Of the roughly 250,000 farmers who buy such products annually, the company has sued about 120 customers over the past decade, spokeswoman Janice Person said.
She compared the seed contracts to DVD rental agreements that require customers to not copy movies for commercial use.
"It's an equitable playing field for all farmers to follow the same rules," she said.
Sometimes though, the company's zealous enforcement efforts ensnare innocent bystanders.
Gary Rinehart, a northern Missouri convenience store owner, said he was accosted in 2002 by a Monsanto private investigator who warned him not to fight the company. Only Rinehart doesn't own a farmer or sell seeds.
"It was a case of mistaken identity," he said.
Monsanto sued Rinehart in federal court before dropping its case. According to a statement on the company's Web site, a Monsanto investigator "saw unmarked, brown bagged seed delivered to a couple of fields" nearby. The actual offender was Rinehart's nephew, whom the company says planted saved seeds on Rinehart's land.
"There's nobody else in the world that can get away with what they've done," Rinehart said. "When you buy a loaf of bread, it's yours. You're done. It should be the same way with seeds."
Rinehart's sentiment underscores years of simmering resentment among farmers who say Monsanto's grip on the seed market has produced unreasonable demands regarding the use of its seeds.

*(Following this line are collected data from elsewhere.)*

Simulation summary

C$_{2}$H$_{4}$Sb$_{4}$ in Cc, monoclinic by r2SCAN+D3(BJ) (remark: doubtful) -> hole effective mass m$_{h}$* harmonically averaged over directions 0.932 mₑ
ordered Mg$_{0.4}$Zn$_{0.6}$O in Imm2, orthorhombic, -3% biaxial strain in the (001) plane by PBEsol (remark: doubtful) -> hole effective mass m$_{h}$* harmonically averaged over directions 0.780 mₑ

DFT results

## GaIn8Si (P1)
WC results
theoretical band gap: 0.00 eV

## Ag2CdSe3SiTe (Cm), P = 1.5 GPa
r²SCAN0 results
theoretical band gap: 2.13 eV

Within AM05, SrGe2Br5Cl (space group Cm) (remark: doubtful) is found to have an effective mass of electrons of 0.71 m₀.
Within optPBE-vdW, ScAgSSe (space group Cm) is found to have an effective mass of electrons of 0.54 m₀.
{"compound": "SnCuLu", "space_group": "P63/mmc, #194", "method": "PBEsol+D3(BJ)", "remark": "doubtful: it includes the strain energy of another functional's geometry", "heat of formation [eV/atom]": -0.54}
{"compound": "CoTi5", "space_group": "P4/mmm, #123", "method": "r²SCAN+rVV10", "heat of formation [eV/atom]": -0.10}
{"compound": "SrMgNF", "space_group": "R3m, #160", "method": "DFT (LDA)", "remark": "doubtful: it relaxed to a cell whose proportions differ from the given one's by over 8%", "heat of formation [eV/atom]": -2.10}
{"compound": "FeLaBa2O6", "space_group": "Fm-3m, #225", "method": "AM05", "remark": "not the ground state; doubtful: it includes the strain energy of another functional's geometry", "heat of formation [eV/atom]": -2.59}
{"compound": "PtNiAl2", "space_group": "Cm", "method": "hybrid DFT (HSE06)", "remark": "doubtful: it includes the strain energy of another functional's geometry", "heat of formation [eV/atom]": -0.89}
{"compound": "Cd5ZnO6", "space_group": "P31m, #157", "method": "SevenNet-0+D3(BJ) (machine-learned potential)", "heat of formation [eV/atom]": -1.11}
{"compound": "Cu3Sc3SiSe8", "space_group": "P-4", "method": "r²SCAN+SOC", "heat of formation [eV/atom]": -1.00}
{"compound": "Sc2Si3", "space_group": "Imm2, #44", "method": "DFT (r2SCAN)", "heat of formation [eV/atom]": -0.56}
Simulation summary

When LaMg (Pm-3m) is measured, the volume is 31.17 Å³/atom (diffraction). When CsCl-type LaMg is calculated with MACE-MPA-0 (a learned potential that was trained on PBE), at its own relaxed structure and not DFT's, the cell volume per atom is 31 A^3/atom.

Computed values

At the DFT-HSE06 level, a neutral Ca interstitial in Ca3Pd2In3Ge (P31m) (27-atom cell, from the pure elements) (remark: doubtful: it includes the strain energy of another functional's geometry) shows an E$_{form}$ of 3.24 eV. At the PET-OMAD-S (machine-learned potential) level, a neutral nitrogen-site vacancy ($\mathrm{V_{N}}$) (5-fold site) in Zr$_5$N$_5$O$_2$ (C2/m) (36-atom simulation cell, with respect to the elemental phases) shows an E$_{form}$ of 3.68 eV. At the DFT-r2SCAN level, a neutral interstitial hydrogen atom ($\mathrm{H_{i}}$) in TlSe-type KInS$_2$ (I4/mcm) (32-atom simulation cell, with respect to the elemental phases) shows an E$_{form}$ of 2.30 eV. According to r²SCAN+SOC, a neutral Ag-on-Sn antisite in Ag4SnSe5 (I4/m) (40-atom cell, from the pure elements) (remark: doubtful: it includes the strain energy of another functional's geometry) has an E$_{form}$ of 1.25 eV.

DFT results

crystal, space group, method, result
Pd5Ag4, #139, PBEsol, D(E) averaged from about 0.4 eV below to about 0.4 eV above E_F 0.698 states/eV per atom; Voigt–Reuss–Hill shear modulus 54.24 GPa; Hill-averaged Young's modulus 146.5 GPa; elastic stiffness c11 252.2 GPa; elastic stiffness c12 94.87 GPa; elastic stiffness c13 142.1 GPa
Ca3Mg3Ag5Au, #8, r²SCAN, D(E) averaged from about 0.4 eV below to about 0.4 eV above E_F 0.445 states/eV per atom; highest Γ-point phonon frequency of the simulation cell 251.8 cm^-1; mixing enthalpy with respect to R-3m CaMgAu2 and R-3m CaMgAg2 -5.748 meV/atom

[r2SCAN+rVV10] Cs2S2Se3 in #12: interband contribution to ε2 at 0.5 eV = 0.47, interband contribution to ε2 at 0.75 eV = 1.3, interband contribution to ε2 at 1 eV = 2.1, interband contribution to ε2 at 1.25 eV = 2.0, interband contribution to ε2 at 1.5 eV = 2.1, interband contribution to ε2 at 2 eV = 3.8
[HSE] NpO6PrRb2 in #225 (remark: 4f levels left out): calculated minimum vertical gap between the valence and conduction bands = 3.17 eV, bandgap calculated with spin–orbit coupling (SOC) = 2.73 eV, calculated smallest same-k valence-to-conduction gap with SOC = 2.75 eV
[r2SCAN+U] Mg14NiO16Zn in #123: effective mass of holes in the a–b plane = 15 m₀, c-axis hole mass mh,c = 0.76 m₀
[r²SCAN] HfIn3Na3S8 in #166: me* = 0.55 m₀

First-principles data

Formula, Symmetry, Case, Theory, "Refractive index at 1550 nm, if that lies below the direct gap", "Birefringence at 1550 nm, if that lies below the direct gap"
Li3AuS2, P4_2/mcm, "gap: HSE06, wavelength: 1550, thickness: 500", "r²SCAN with independent particles and HSE06's gap, at 1550 nm", 2.26, 0.002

According to DFT (r2SCAN), tungsten aluminum boride MAB phase (r²SCAN geometry, c < a < b setting) has a (ρ₀λ)_a, constant mean free path of 14.1 ×10⁻¹⁶ Ω m², a ρ₀λ product along b (constant mean free path approximation) of 53.1 ×10⁻¹⁶ Ω m², a c-axis ρ₀λ figure of merit in the constant-mean-free-path approximation of 24.2 ×10⁻¹⁶ Ω m² and a constant-mean-free-path ρλ (harmonic mean over the three principal axes) of 22.9 ×10⁻¹⁶ Ω m².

Saving seeds for reuse in later planting seasons is how it was done since the earliest days of agriculture. But the U.S. Supreme Court in 1980 deemed seeds as products that could be patented, opening the door for Monsanto and other companies.
A 2007 study by the Center for Food Safety showed that Monsanto had collected between $107 million and $186 million in patent infringement settlements before and after trial. The largest judgment, against a North Carolina farmer, topped $3.05 million.

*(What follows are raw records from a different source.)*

First-principles data

DFT (r2SCAN) run on ScNb2Fe9 intermetallic in R-3m, rhombohedral finished: ρλ figure of merit along the worst transport axis = 28.9 ×10⁻¹⁶ Ω m², spin polarization of the current = 21 %
DFT (r2SCAN) run on NbWMn4 intermetallic in P-3m1, trigonal finished: ρλ figure of merit along the worst transport axis = 38.6 ×10⁻¹⁶ Ω m²
r2SCAN+rVV10 run on Cu2NbSe4 in P-42m finished: ρλ figure of merit along the worst transport axis = 42.2 ×10⁻¹⁶ Ω m², spin polarization of the current = -38 %
DFT (r2SCAN) run on Hf2Cu2Ga intermetallic in P4/mbm, tetragonal finished: ρλ figure of merit along the worst transport axis = 26.8 ×10⁻¹⁶ Ω m²
DFT (r2SCAN) run on Sc2GaAl2 intermetallic in Amm2, orthorhombic finished: ρλ figure of merit along the worst transport axis = 23.1 ×10⁻¹⁶ Ω m²
DFT (r2SCAN) run on Bi6SbO12 in R-3, rhombohedral finished: ρλ figure of merit along the worst transport axis = 55.1 ×10⁻¹⁶ Ω m²
DFT (r2SCAN) run on hafnium zirconium nitride (Hf3Zr5N2) in Ibam, orthorhombic finished: ρλ figure of merit along the worst transport axis = 28.1 ×10⁻¹⁶ Ω m²
DFT (r2SCAN) run on lanthanum zinc germanide (La3Zn2Ge2) in Immm, orthorhombic finished: ρλ figure of merit along the worst transport axis = 203 ×10⁻¹⁶ Ω m²
DFT (r2SCAN) run on MgAu3Ge in P-1 finished: ρλ figure of merit along the worst transport axis = 27.8 ×10⁻¹⁶ Ω m²
DFT (r2SCAN) run on Y2Au4Ga3Al intermetallic in P-4m2, tetragonal finished: ρλ figure of merit along the worst transport axis = 14.4 ×10⁻¹⁶ Ω m²
DFT (r2SCAN) run on CoNi2 intermetallic in Pnma, orthorhombic finished: ρλ figure of merit along the worst transport axis = 11.5 ×10⁻¹⁶ Ω m², spin polarization of the current = 79 %
DFT (r2SCAN) run on Ni6Pd2Pt in P42/mnm finished: ρλ figure of merit along the worst transport axis = 9.78 ×10⁻¹⁶ Ω m², spin polarization of the current = 57 %
DFT (r2SCAN) run on ScPt3Ga2 intermetallic in P63/mmc, hexagonal finished: ρλ figure of merit along the worst transport axis = 28.2 ×10⁻¹⁶ Ω m²
r2SCAN+rVV10 run on Ca4BiAsN in I4mm, tetragonal finished: ρλ figure of merit along the worst transport axis = 48.7 ×10⁻¹⁶ Ω m²
DFT (r2SCAN) run on BaNi2Cu in R3m finished: ρλ figure of merit along the worst transport axis = 48.0 ×10⁻¹⁶ Ω m², spin polarization of the current = 44 %
DFT (r2SCAN) run on zirconium titanium germanide (Zr2Ti3Ge4) in P21/c, monoclinic finished: ρλ figure of merit along the worst transport axis = 29.4 ×10⁻¹⁶ Ω m²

Task: estimate the DD-r2SCANH result for Be2Al2O5 (C2221).
Answer: excess of the least direct gap over the band gap by DD-r2SCANH 0.10 eV

Q: What does DD-r2SCANH with spin-orbit coupling give for SnW2O8 (P2/c)?
A: The excess of the least direct gap over the band gap by DD-r2SCANH is 0.07 eV.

First-principles data

Formula, Space group, Case, Method, Theoretical energy gap [eV], expt.
Ba2RhH6, Fm-3m, -, DFT-r2SCAN, 0.00, -
Sr5Ge2Te2, Cmce, -, DFT-HSE06, 1.35, -
Zn4Ti3O10, C2/c, -, DFT-HSE06, 3.97, -
Ag3VS4, Pmn21, -, DFT-HSE06, 1.32, -
Sr3GeO5, P4/ncc, -, DFT-HSE06, 4.66, -
BiMgSbO6, P42nm, -, DFT-HSE06, 1.96, -
TiSi8N12, Pm, -, DFT-r2SCAN, 2.23, -
Mo8Tc16AlSi7, Fm-3m, no spin, DFT-r2SCAN, 0.00, -
CsMo2O4F5, C2/c, -, HSE06+D3, 4.88, -
Al2Ge3O9, P321, -, DFT-HSE06, 5.73, -
HgZn3Se2S2, C2, -, DFT-HSE06, 1.97, -
Ba2Gd3Bi3TeO13, C2/m, -, DFT-HSE06, 2.32, -
Ag2Ge13O24, Pm, -, DFT-HSE06, 0.00, -
Zn11SnTe8Se4, P1, -, DFT-HSE06, 1.89, -
GdPaZr6O16, I-4m2, -, DFT-HSE06, 5.22, -
PbThCl6, P-31c, -, DFT-HSE06, 4.80, -
PbHfS3, Pnma, -, DFT-HSE06, 1.69, -
SrBe4O5, Pmn21, -, DFT-HSE06, 4.97, -
HfV2O7, P21, -, DFT-r2SCAN, 3.29, -
Hf3Hg2B5, P-3m1, -, DFT-r2SCAN, 0.00, -
Mn4MoN5, P63/mmc, -, DFT-r2SCAN, 0.00, -
RbHfAsS, P21/c, -, DFT-HSE06, 0.85, -
Sr2ZnGaAsO3, P4/nmm, -, DFT-HSE06, 0.95, -
Pb4Zr9N6, P-3m1, -, DFT-r2SCAN, 0.00, -
Cu2NiIn, Cmcm, -, DFT-r2SCAN, 0.00, -
Na15CuSi16O16N16, P1, -, DFT-HSE06, 4.94, -
1T-HfSe2, P-3m1, -, G0W0 with spin-orbit coupling, 1.32, band gap 1.13 eV (1T octahedral layered)
stannite Cu2ZnGeSe4, -, -, DFT-HSE06, 0.88, Cu2ZnGeSe4 (tetragonal): band gap 1.63 eV
ordered SnTe0.5S0.5, P21/m, -, DFT-HSE06, 0.80, -
Sc4Ru3Sn, P4/mmm, -, DFT-PBEsol, 0.00, -
K3Cu3P2, R-3m, -, DFT-r2SCAN, 1.45, -
CdZn2Sn3N6, Pna21, -, DFT-HSE06, 1.18, -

A Tennessee farmer was sentenced to eight months in prison after he was caught lying about a truckload of cotton seed he hid for a friend. And a Canadian canola grower was sued even after the company acknowledged that the patented seeds merely drifted onto his land or fell off trucks headed to grain elevators.
"It's unacceptable that Monsanto is going after farmers," said Bill Freese, a science policy analyst for the Washington-based watchdog. "And it's even worse when they broaden it to an entire cooperative."
Schwartz, the co-op's attorney, said in a court filing that the Pilot Grove business is being targeted for "inducing farmers to infringe (the patent) by cleaning their soybeans."
Monsanto's pursuit of patent claims against individual farmers has been upheld by the U.S. Supreme Court, which in January let stand without comment two lower court rulings that found a Mississippi farmer responsible for $375,000 in damages for reusing Roundup Ready soybean seeds.